I used to be amazed at how the old masters could paint such life-like people. Then I saw this doc by Hockney putting foward a very convincing theory that these painters' sudden abilty to paint with almost photographic accuracy was down to the use of mirrors projecting images onto the canvas to be traced. In a way, they were the first photos.
Someone commented that religion as been the primary source of inspiration for creative types. Its true. In fact, all myths have. And I think that tells us a lot about what they really are.

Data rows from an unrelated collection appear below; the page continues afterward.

Relaxed structures from a DFT study of these cases:
- a 2-atom In cluster on Si(111), with one H on each top Si atom
- a single In adatom on Si(111), with one H on each top Si atom
- a 3-atom In cluster on Si(111), with one H on each top Si atom
- a 4-atom In cluster on Si(111), with one H on each top Si atom
- a 5-atom In cluster on Si(111), with one H on each top Si atom
- a 6-atom In cluster on Si(111), with one H on each top Si atom

They can include metastable forms and reference structures, such as a clean host or a free molecule. Learned potentials proposed many of the starting structures, and made any amorphous part.

A slab (H18In5Si54, net moment 1 μB), relaxed in r2SCAN+rVV10 with the first 27 atoms held:
77
Lattice="11.531 0 0 -5.7655 9.9861 0 0 0 28.5" pbc="T T F"
H 1.922 1.11 2
H 5.766 1.11 2
H 9.609 1.11 2
H 0 4.438 2
H 3.844 4.438 2
H 7.687 4.438 2
H -1.922 7.767 2
H 1.922 7.767 2
H 5.766 7.767 2
Si 1.922 1.11 3.496
Si 5.766 1.11 3.496
Si 9.609 1.11 3.496
Si 0 4.438 3.496
Si 3.844 4.438 3.496
Si 7.687 4.438 3.496
Si -1.922 7.767 3.496
Si 1.922 7.767 3.496
Si 5.766 7.767 3.496
Si 0 0 4.28
Si 3.844 0 4.28
Si 7.687 0 4.28
Si -1.922 3.329 4.28
Si 1.922 3.329 4.28
Si 5.766 3.329 4.28
Si -3.844 6.657 4.28
Si 0 6.657 4.28
Si 3.844 6.657 4.28
Si 3.842 0.001 6.631
Si 7.687 0.005 6.625
Si -1.923 3.33 6.633
Si 1.924 3.326 6.63
Si 5.771 3.331 6.63
Si -0.006 6.654 6.628
Si 3.846 6.655 6.615
Si 7.689 6.653 6.632
Si -5.763 9.985 6.63
Si 0.001 2.219 7.419
Si 3.848 2.22 7.418
Si 7.69 2.219 7.424
Si -1.922 5.544 7.434
Si 1.924 5.551 7.395
Si 5.76 5.551 7.407
Si -3.843 8.872 7.42
Si 0.002 8.875 7.406
Si 3.841 8.872 7.394
Si 5.78 5.54 9.748
Si 1.933 5.551 9.74
Si 3.846 8.867 9.738
Si 0.012 2.211 9.78
Si 3.844 2.224 9.773
Si 7.686 2.272 9.783
Si -1.965 5.518 9.797
Si -3.849 8.871 9.776
Si 0.007 8.872 9.758
Si 1.933 1.102 10.543
Si 5.779 1.113 10.498
Si 9.599 1.103 10.479
Si 0.008 4.446 10.489
Si 3.852 4.449 10.52
Si -1.916 7.752 10.5
Si 1.927 7.764 10.518
Si 5.757 7.755 10.522
Si 7.65 4.455 10.637
H 9.625 0.976 11.998
H 1.931 1.109 12.04
H 5.762 1.085 12.018
H 0.151 4.476 12.006
H 3.84 4.458 12.018
H -1.891 7.78 12.021
H 1.932 7.762 12.016
H 5.736 7.763 12.019
H 9.473 3.493 12.811
In 7.493 4.391 13.271
In 9.265 1.849 14.027
In -0.66 4.333 14.114
In -2.538 6.789 14.103
In 6.093 1.904 14.269

A slab (H18In5Si54, net moment 1 μB), relaxed in r2SCAN+rVV10 with the first 27 atoms held:
77
Lattice="11.531 0 0 -5.7655 9.9861 0 0 0 28.5" pbc="T T F"
H 1.922 1.11 2
H 5.766 1.11 2
H 9.609 1.11 2
H 0 4.438 2
H 3.844 4.438 2
H 7.687 4.438 2
H -1.922 7.767 2
H 1.922 7.767 2
H 5.766 7.767 2
Si 1.922 1.11 3.496
Si 5.766 1.11 3.496
Si 9.609 1.11 3.496
Si 0 4.438 3.496
Si 3.844 4.438 3.496
Si 7.687 4.438 3.496
Si -1.922 7.767 3.496
Si 1.922 7.767 3.496
Si 5.766 7.767 3.496
Si 0 0 4.28
Si 3.844 0 4.28
Si 7.687 0 4.28
Si -1.922 3.329 4.28
Si 1.922 3.329 4.28
Si 5.766 3.329 4.28
Si -3.844 6.657 4.28
Si 0 6.657 4.28
Si 3.844 6.657 4.28
Si -1.922 3.332 6.614
Si 1.921 3.33 6.628
Si 5.765 3.33 6.628
Si 0.005 6.662 6.63
Si 3.844 6.654 6.633
Si 7.683 6.662 6.63
Si -5.764 9.983 6.632
Si -1.922 9.973 6.629
Si 1.92 9.982 6.632
Si -0.005 2.221 7.397
Si 3.843 2.206 7.392
Si 7.692 2.221 7.394
Si -1.922 5.549 7.386
Si 1.921 5.547 7.425
Si 5.766 5.548 7.425
Si -3.844 8.878 7.438
Si 0.001 8.878 7.439
Si 3.844 8.873 7.417
Si -0.017 2.231 9.739
Si 3.843 2.197 9.739
Si 7.704 2.231 9.735
Si -1.921 5.553 9.722
Si 1.91 5.549 9.784
Si 5.779 5.55 9.783
Si -3.844 8.877 9.803
Si 0 8.877 9.805
Si 3.844 8.873 9.769
Si 1.901 1.133 10.51
Si 5.786 1.135 10.508
Si 9.607 1.109 10.515
Si -0.021 4.44 10.517
Si 3.845 4.414 10.464
Si 7.709 4.44 10.515
Si -1.922 7.748 10.542
Si 1.929 7.768 10.552
Si 5.759 7.769 10.552
H 9.602 1.113 12.01
H 1.836 1.234 12.02
H 5.857 1.244 12.017
H 3.849 4.205 11.968
H -0.048 4.43 12.014
H 7.735 4.427 12.013
H -1.924 7.637 12.031
H 1.937 7.769 12.048
H 5.754 7.771 12.048
In 3.864 0.42 13.486
In 3.832 5.144 13.945
In 1.773 3.019 14.237
In 5.915 3.039 14.241
In 3.849 1.845 15.947

A slab (H18In5Si54, net moment 1 μB), relaxed in r2SCAN+rVV10 with the first 27 atoms held:
77
Lattice="11.531 0 0 -5.7655 9.9861 0 0 0 28.5" pbc="T T F"
H 1.922 1.11 2
H 5.766 1.11 2
H 9.609 1.11 2
H 0 4.438 2
H 3.844 4.438 2
H 7.687 4.438 2
H -1.922 7.767 2
H 1.922 7.767 2
H 5.766 7.767 2
Si 1.922 1.11 3.496
Si 5.766 1.11 3.496
Si 9.609 1.11 3.496
Si 0 4.438 3.496
Si 3.844 4.438 3.496
Si 7.687 4.438 3.496
Si -1.922 7.767 3.496
Si 1.922 7.767 3.496
Si 5.766 7.767 3.496
Si 0 0 4.28
Si 3.844 0 4.28
Si 7.687 0 4.28
Si -1.922 3.329 4.28
Si 1.922 3.329 4.28
Si 5.766 3.329 4.28
Si -3.844 6.657 4.28
Si 0 6.657 4.28
Si 3.844 6.657 4.28
Si -1.925 3.335 6.632
Si 1.922 3.33 6.628
Si 5.767 3.33 6.632
Si -3.841 6.652 6.631
Si -0.007 6.66 6.636
Si 3.843 6.654 6.631
Si -1.914 9.983 6.626
Si 1.917 9.985 6.633
Si 5.764 9.984 6.61
Si -0.002 2.212 7.386
Si 3.845 2.216 7.407
Si 7.687 2.219 7.419
Si -1.921 5.549 7.446
Si 5.766 5.548 7.424
Si 1.915 5.55 7.415
Si -3.846 8.88 7.378
Si 0.001 8.875 7.441
Si 3.847 8.878 7.395
Si 0 2.196 9.724
Si -3.844 8.883 9.711
Si 3.863 8.882 9.737
Si 3.843 2.204 9.758
Si 7.69 2.217 9.772
Si -1.92 5.55 9.816
Si 1.909 5.55 9.777
Si 5.775 5.556 9.783
Si -0.003 8.877 9.81
Si 1.916 1.1 10.506
Si 5.768 1.118 10.546
Si 9.616 1.105 10.517
Si 0.005 4.398 10.517
Si 3.837 4.435 10.479
Si -1.949 7.784 10.542
Si 1.95 7.775 10.511
Si 5.782 7.785 10.511
Si 7.686 4.43 10.552
H 1.901 1.094 12.003
H 5.759 1.136 12.042
H 9.639 1.098 12.013
H 0.06 4.224 12.016
H 3.758 4.365 11.994
H 7.674 4.42 12.048
H 2.106 7.827 12.024
H 5.803 7.818 12.006
H -2.094 7.874 12.026
In 0.237 6.505 13.26
In 4.456 5.057 14.04
In 3.222 7.726 14.236
In 1.842 3.746 14.489
In 1.262 6.241 15.889

A slab (H18In5Si54, net moment 1 μB), relaxed in r2SCAN+rVV10 with the first 27 atoms held:
77
Lattice="11.531 0 0 -5.7655 9.9861 0 0 0 28.5" pbc="T T F"
H 1.922 1.11 2
H 5.766 1.11 2
H 9.609 1.11 2
H 0 4.438 2
H 3.844 4.438 2
H 7.687 4.438 2
H -1.922 7.767 2
H 1.922 7.767 2
H 5.766 7.767 2
Si 1.922 1.11 3.496
Si 5.766 1.11 3.496
Si 9.609 1.11 3.496
Si 0 4.438 3.496
Si 3.844 4.438 3.496
Si 7.687 4.438 3.496
Si -1.922 7.767 3.496
Si 1.922 7.767 3.496
Si 5.766 7.767 3.496
Si 0 0 4.28
Si 3.844 0 4.28
Si 7.687 0 4.28
Si -1.922 3.329 4.28
Si 1.922 3.329 4.28
Si 5.766 3.329 4.28
Si -3.844 6.657 4.28
Si 0 6.657 4.28
Si 3.844 6.657 4.28
Si 7.686 -0.001 6.617
Si -1.922 3.336 6.629
Si 1.923 3.33 6.631
Si 5.763 3.328 6.631
Si -3.842 6.658 6.633
Si -0.004 6.658 6.632
Si 3.843 6.655 6.63
Si -5.761 9.984 6.626
Si -1.922 9.982 6.63
Si -0.002 2.218 7.403
Si 3.843 2.216 7.418
Si 7.689 2.216 7.398
Si -1.925 5.55 7.433
Si 1.919 5.55 7.418
Si 5.767 5.547 7.42
Si -3.844 8.875 7.423
Si 0.006 8.88 7.406
Si 3.842 8.88 7.394
Si 7.686 2.209 9.745
Si -0.013 8.867 9.748
Si 3.836 8.88 9.74
Si -0.006 2.214 9.754
Si 3.849 2.217 9.774
Si 5.756 5.541 9.782
Si -1.922 5.6 9.797
Si 1.924 5.556 9.774
Si -3.795 8.851 9.783
Si 1.918 1.096 10.496
Si 5.771 1.097 10.521
Si 9.607 1.107 10.518
Si -0.01 4.439 10.493
Si 3.834 4.433 10.543
Si 7.694 4.43 10.494
Si 1.917 7.78 10.523
Si 5.768 7.779 10.479
Si -1.886 7.791 10.639
H 1.895 1.131 12.015
H 5.782 1.101 12.02
H 9.607 1.103 12.016
H 7.653 4.303 12.01
H 0.004 4.406 12.015
H 3.835 4.433 12.04
H 1.933 7.792 12.02
H 5.649 7.812 11.998
H -3.604 6.721 12.838
In -1.871 7.998 13.27
In 6.606 7.75 14.03
In 7.907 5.08 14.146
In -0.568 5.484 14.08
In 2.462 0.487 14.267

A slab (H18In5Si54, net moment 1 μB), relaxed in r2SCAN+rVV10 with the first 27 atoms held:
77
Lattice="11.531 0 0 -5.7655 9.9861 0 0 0 28.5" pbc="T T F"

Unlike artists, scientists have never been directly assisted in their work by their belief. Yes, their desire to cure people may have been inspired by worship, but the nuts and bolts of science has come from rigorous intellectual and logical study and scientific practice.
The problem with the logic of religious thinking (and supposed intellectuals like Polkinghorne and Mitton) is this:
We have this jigsaw puzzle. This puzzle is so difficult it would be impossible for us to finish it in your lifetime. Even in a thousand lifetimes. But if we really dedicate ourselves, we might just get to fit two pieces together.

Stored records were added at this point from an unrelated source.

Ti 3.199 2.901 17.021
N 1.8 4.386 17.034
N 7.812 4.378 17.046
Ti 0.381 5.863 16.973
Ti 3.428 5.877 17.045
Ti 6.375 5.863 16.994
N -1.049 7.339 16.989
N 1.968 7.324 17.018
N 4.977 7.332 17.024
Ti 0.544 8.813 16.955
Ti 3.573 8.782 17.001
Ti 6.527 8.792 17.001
N -0.883 10.269 16.988
N 2.13 10.276 17.021
N 5.152 10.284 17.039
Ti 3.727 11.744 17.018
Ti -2.282 11.754 17.034
N 4.611 1.447 17.068
N 7.625 1.438 17.059
Ti 6.218 2.886 17.054
N 4.8 4.366 17.067

A periodic cell (Mo37N48Si71Ti48), relaxed in r2SCAN with the first 42 atoms held:
204
Lattice="9.0347 0 0 -2.2909 11.755 0 0 0 22.8702" pbc="T T T"
N 0.234 2.967 19.016
N 0.354 5.9 19.038
N 3.402 5.889 19.049
N 6.381 5.885 19.012
N 0.542 8.801 19.038
N 3.549 8.817 19.012
N 6.528 8.812 19.049
N 0.661 11.735 19.016
Ti 1.741 4.432 19.087
Ti 7.868 4.49 19.138
Ti 1.939 7.335 19.089
Ti -1.043 7.367 19.089
Ti 2.062 10.212 19.138
Ti -0.845 10.27 19.087
N 3.169 2.986 19.243
N 6.285 2.974 19.232
Ti 4.832 4.366 19.161
Ti 5.098 10.336 19.161
N -2.274 11.716 19.243
N 3.646 11.728 19.232
Ti 4.453 1.367 19.298
Ti 7.768 1.58 19.298
Ti 4.965 7.351 19.362
Ti 1.593 1.473 19.489
Mo 2.753 3.388 21.63
Mo -1.858 11.313 21.63
Si 2.808 0.728 21.701
Si 0.378 2.219 21.701
Mo 7.155 3.436 21.716
Si 0.463 4.779 21.66
Si 2.681 6.054 21.713
Si 7.207 6.079 21.724
Si 2.723 8.623 21.724
Si 7.25 8.648 21.713
Si 0.433 9.923 21.66
Mo 2.775 11.266 21.716
Si 7.232 0.849 21.844
Si 4.989 2.098 21.844
Si 4.942 4.861 21.774
Si 4.988 9.841 21.774
Mo 0.448 7.351 21.876
Mo 4.965 7.351 21.97
Si 1.559 0.204 1.062
Si 6.083 0.185 1.121
Mo 3.816 1.501 1.091
Mo 8.358 1.53 1.092
Si 1.582 2.825 1.065
Si 6.092 2.843 1.122
Si -0.714 4.135 1.074
Si 3.792 4.113 1.074
Mo 1.554 5.402 1.124
Si -0.699 6.739 1.117
Si 1.548 8.043 1.116
Mo -0.704 9.381 1.119
Si 1.565 10.645 1.072
Si 6.093 10.67 1.07
Mo 6.079 5.402 1.155
Si 3.794 6.741 1.163
Si 6.089 8.043 1.162
Mo 3.807 9.379 1.15
Si 2.688 0.9 3.37
Si 7.216 0.909 3.371
Si 0.414 2.203 3.373
Si 4.923 2.193 3.374
Mo 2.673 3.497 3.362
Mo 7.198 3.497 3.371
Si 0.419 4.816 3.365
Si 4.934 4.818 3.37
Si 2.646 6.108 3.383
Si 7.173 6.115 3.38
Mo 0.404 7.429 3.378
Mo 4.923 7.429 3.39
Si 2.672 8.739 3.376
Si 7.198 8.747 3.381
Si 0.389 10.038 3.364
Si 4.913 10.036 3.365
Mo -1.862 11.358 3.357
Mo 2.649 11.356 3.365
Si 1.528 0.279 5.625
Si 6.045 0.275 5.613
Mo 3.784 1.585 5.626
Mo 8.317 1.58 5.633
Si 1.532 2.898 5.639
Si 6.056 2.901 5.637
Si -0.744 4.193 5.628
Si 3.761 4.186 5.626
Mo 1.513 5.498 5.63
Mo 6.036 5.499 5.624
Si -0.731 6.815 5.634
Si 3.783 6.815 5.634
Si 1.499 8.111 5.626
Si 6.024 8.113 5.637
Mo -0.753 9.437 5.632
Mo 3.768 9.433 5.619
Si 1.514 10.733 5.62
Si 6.044 10.742 5.621
Si 2.665 0.972 7.923
Si 7.187 0.984 7.882
Si 0.36 2.284 7.942
Si 4.879 2.263 7.883
Mo 2.639 3.55 7.9
Mo 7.155 3.558 7.863
Si 0.335 4.872 7.946
Si 4.866 4.896 7.87
Si 2.607 6.187 7.889
Si 7.139 6.184 7.884
Mo 0.354 7.536 7.865
Mo 4.872 7.51 7.861
Si 2.624 8.806 7.88
Si 7.153 8.819 7.938
Si 0.341 10.107 7.91
Si 4.883 10.098 7.854
Mo -1.88 11.428 7.918
Mo 2.604 11.434 7.859
Si 6.04 0.276 10.008
Si 6.001 3.032 10.017
Mo 1.407 5.572 10.02
Mo 5.97 5.591 9.994
Mo 3.749 9.501 9.989
Si -0.793 6.909 10.122
Si 3.702 6.959 10.147
Si 1.555 10.736 10.083
Si 5.988 10.779 10.08
Si 1.49 0.44 10.171
Mo 3.849 1.626 10.188
Mo 8.232 1.622 10.217
Si 1.446 2.995 10.177
Si 3.691 4.252 10.171
Si 1.467 8.161 10.158
Si 5.976 8.154 10.151
Mo -0.776 9.551 10.26
Mo 8.142 4.358 10.724
Ti 3.454 5.765 12.41
Ti 0.649 11.667 12.44
Ti -2.207 11.693 12.498
N 4.585 1.402 12.639
N -0.858 10.138 12.64
N 7.685 1.418 12.665
Ti 6.207 2.824 12.7
Ti 6.455 5.866 12.737
Ti 3.541 8.642 12.691
Ti 3.656 11.583 12.689
Ti 0.277 2.863 12.796
Ti 3.194 2.905 12.775
N 7.872 4.348 12.756
Ti 0.484 5.867 12.821
N 2.025 7.265 12.821
Ti 0.588 8.741 12.811
Ti 6.577 8.786 12.761
N 2.118 10.206 12.818
N 5.185 10.248 12.803
N 1.623 1.401 12.858
N 4.828 4.306 12.865
N 1.842 4.361 12.911
N -1.038 7.269 12.855
N 4.996 7.287 12.867
Ti 7.627 1.384 14.833
N 6.225 2.876 14.844
Ti 7.821 4.351 14.815
Ti 4.985 7.286 14.85
N 0.558 8.777 14.845
N 3.571 8.78 14.843
N 6.575 8.783 14.844
Ti 2.164 10.269 14.849
N -2.276 11.708 14.848
N 0.725 11.706 14.844
N 3.738 11.713 14.849
Ti 1.617 1.404 14.854
Ti 4.618 1.405 14.879
N 0.204 2.884 14.872
N 3.217 2.88 14.889
Ti 1.836 4.381 14.922
Ti 4.811 4.367 14.885
N 0.388 5.831 14.87
N 3.41 5.826 14.888
N 6.402 5.82 14.851
Ti -1.044 7.303 14.903
Ti 2.006 7.293 14.909
Ti 5.14 10.249 14.861
Ti -0.871 10.265 14.891
Ti 0.005 -0.001 17.046
Ti 3.021 0.019 17.016
N 1.599 1.445 17.03
Ti 0.175 2.875 17.001
Ti 3.206 2.907 17.029
N 1.802 4.388 17.039
N 7.811 4.38 17.011
Ti 0.378 5.854 16.971
Ti 3.436 5.882 17.043
Ti 6.376 5.856 17.006
N -1.048 7.337 17.014
N 1.972 7.325 17.018
N 4.975 7.329 17.018
Ti 0.549 8.811 16.957
Ti 3.573 8.784 17.008
Ti 6.526 8.784 17.001
N -0.881 10.271 16.996
N 2.133 10.274 17.023
N 5.15 10.284 17.044
Ti 3.727 11.747 17.021
N 7.625 1.442 17.058
N 4.614 1.452 17.073
Ti 6.224 2.894 17.058
N 4.807 4.369 17.057

A periodic cell (Mo37N48Si71Ti48), relaxed in r2SCAN with the first 42 atoms held:
204
Lattice="9.0347 0 0 -2.2909 11.755 0 0 0 22.8702" pbc="T T T"
N 0.234 2.967 19.016
N 0.354 5.9 19.038
N 3.402 5.889 19.049
N 6.381 5.885 19.012
N 0.542 8.801 19.038
N 3.549 8.817 19.012
N 6.528 8.812 19.049
N 0.661 11.735 19.016
Ti 1.741 4.432 19.087
Ti 7.868 4.49 19.138
Ti 1.939 7.335 19.089
Ti -1.043 7.367 19.089
Ti 2.062 10.212 19.138
Ti -0.845 10.27 19.087
N 3.169 2.986 19.243
N 6.285 2.974 19.232
Ti 4.832 4.366 19.161
Ti 5.098 10.336 19.161
N -2.274 11.716 19.243
N 3.646 11.728 19.232
Ti 4.453 1.367 19.298
Ti 7.768 1.58 19.298
Ti 4.965 7.351 19.362
Ti 1.593 1.473 19.489
Mo 2.753 3.388 21.63
Mo -1.858 11.313 21.63
Si 2.808 0.728 21.701
Si 0.378 2.219 21.701
Mo 7.155 3.436 21.716
Si 0.463 4.779 21.66
Si 2.681 6.054 21.713
Si 7.207 6.079 21.724
Si 2.723 8.623 21.724
Si 7.25 8.648 21.713
Si 0.433 9.923 21.66
Mo 2.775 11.266 21.716
Si 7.232 0.849 21.844
Si 4.989 2.098 21.844
Si 4.942 4.861 21.774
Si 4.988 9.841 21.774
Mo 0.448 7.351 21.876
Mo 4.965 7.351 21.97
Si 1.556 0.138 1.064
Si 6.08 0.119 1.122
Mo 3.815 1.435 1.091
Mo 8.357 1.464 1.095
Si 1.579 2.759 1.063
Si 6.09 2.778 1.122
Si 3.789 4.05 1.07
Si -0.719 4.073 1.073
Mo 1.549 5.336 1.123
Si -0.702 6.674 1.113
Si 1.543 7.977 1.123
Mo -0.709 9.315 1.126
Si 1.56 10.582 1.074
Si 6.089 10.605 1.074
Mo 6.072 5.337 1.156
Si 3.792 6.675 1.158
Si 6.085 7.976 1.172
Mo 3.8 9.314 1.154
Si 2.679 0.774 3.367
Si 7.207 0.784 3.372
Si 0.404 2.077 3.375
Si 4.913 2.068 3.372
Mo 2.664 3.374 3.361
Mo 7.189 3.374 3.372
Si 0.409 4.692 3.361
Si 4.925 4.696 3.368
Si 2.638 5.984 3.384
Si 7.163 5.992 3.387
Mo 0.393 7.3 3.384
Mo 4.913 7.302 3.396
Si 2.662 8.614 3.376
Si 7.187 8.621 3.384
Si 0.377 9.912 3.374
Si 4.903 9.911 3.374
Mo -1.873 11.234 3.365
Mo 2.638 11.234 3.37
Si 1.513 0.092 5.636
Si 6.035 0.091 5.623
Mo 3.77 1.411 5.63
Mo 8.301 1.406 5.637
Si 1.522 2.709 5.625
Si 6.046 2.718 5.621
Si -0.757 4.013 5.63
Si 3.753 4.003 5.619
Mo 1.501 5.307 5.637
Mo 6.026 5.311 5.636
Si -0.753 6.634 5.648
Si 3.769 6.636 5.643
Si 1.476 7.923 5.63
Mo -0.766 9.243 5.642
Mo 3.752 9.246 5.622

Religious people aren't interested in that. There's no way they're going to spend their whole lives just to fit two bits of sky together. So they play around with the pieces for a few days, then decide on instinct what they think the picture is. Quickly, they set about arranging the pieces to fit the picture they have in their mind. Because they've convinced themselves this is the picture, they're blind to the mess they are making with the puzzle. To them, it looks beautiful. To the rest of us, it's just a mess.
That's why I can't trust "facts" about Jesus which are supposedly "beyond dispute".
There's several bits of written evidence describing King Arthur or someone who may have been the inspiration for him. The fact that the myth of King Arthur didn't take off in the way the myth of Jesus did, is why we don't have thousands of written accounts of "what people saw him do". But written evidence is not enough to say "beyond dispute". That's why we have archeology.
I don't care what Mitton says, there is nothing a historian could say about Jesus which would be "beyond dispute", except that he was the central figure for one of the biggest religions the world has ever seen.
Alvar EllegÄrd thinks the story of Jesus of Nazareth, crucified by Pilate, was a fictional construction.
Most accounts of Jesus are wrapped up in the mass-hysteria that drives religous belief, so we can't be sure exactly what these people saw, or what they heard other people say they saw.
Have you ever witnessed a witch hunt? I have. I nearly joined in but saw it for what it was in the nick of time. The force and power and conviction of the people involved was scary. Simply due to a charming person saying bad things about a person everyone loved to hate, they were ready to do physical harm. And these were hippies.
Hitler did the same things as Mitton. He took bits and pieces of "fact" and put them together in a compelling way to persuade people to believe in National Socialism.
When people decide to go skating on thin ice, if they want other less reckless types to follow, they go to great lengths to persuade them the ice is solid as a rock.
Timothy Freke and Peter Gandy say: "The Messiah was expected to be a historical, not a mythical, savior. It was inevitable, therefore, that the Jesus story would have to develop a quasi-historical setting. And so it did. What had started as a timeless myth encoding perennial teachings now appeared to be a historical account of a once-only event in time. From this point it was unavoidable that sooner or later it would be interpreted as historical fact. Once it was, a whole new type of religion came into being - a religion based on history not myth, on blind faith in supposed events rather than on a mystical understanding of mythical allegories, a religion of the Outer Mysteries without the Inner Mysteries, of form without content, of belief without Knowledge." (The Jesus Mysteries, p. 207)
But nobody wants to believe the old masters cheated.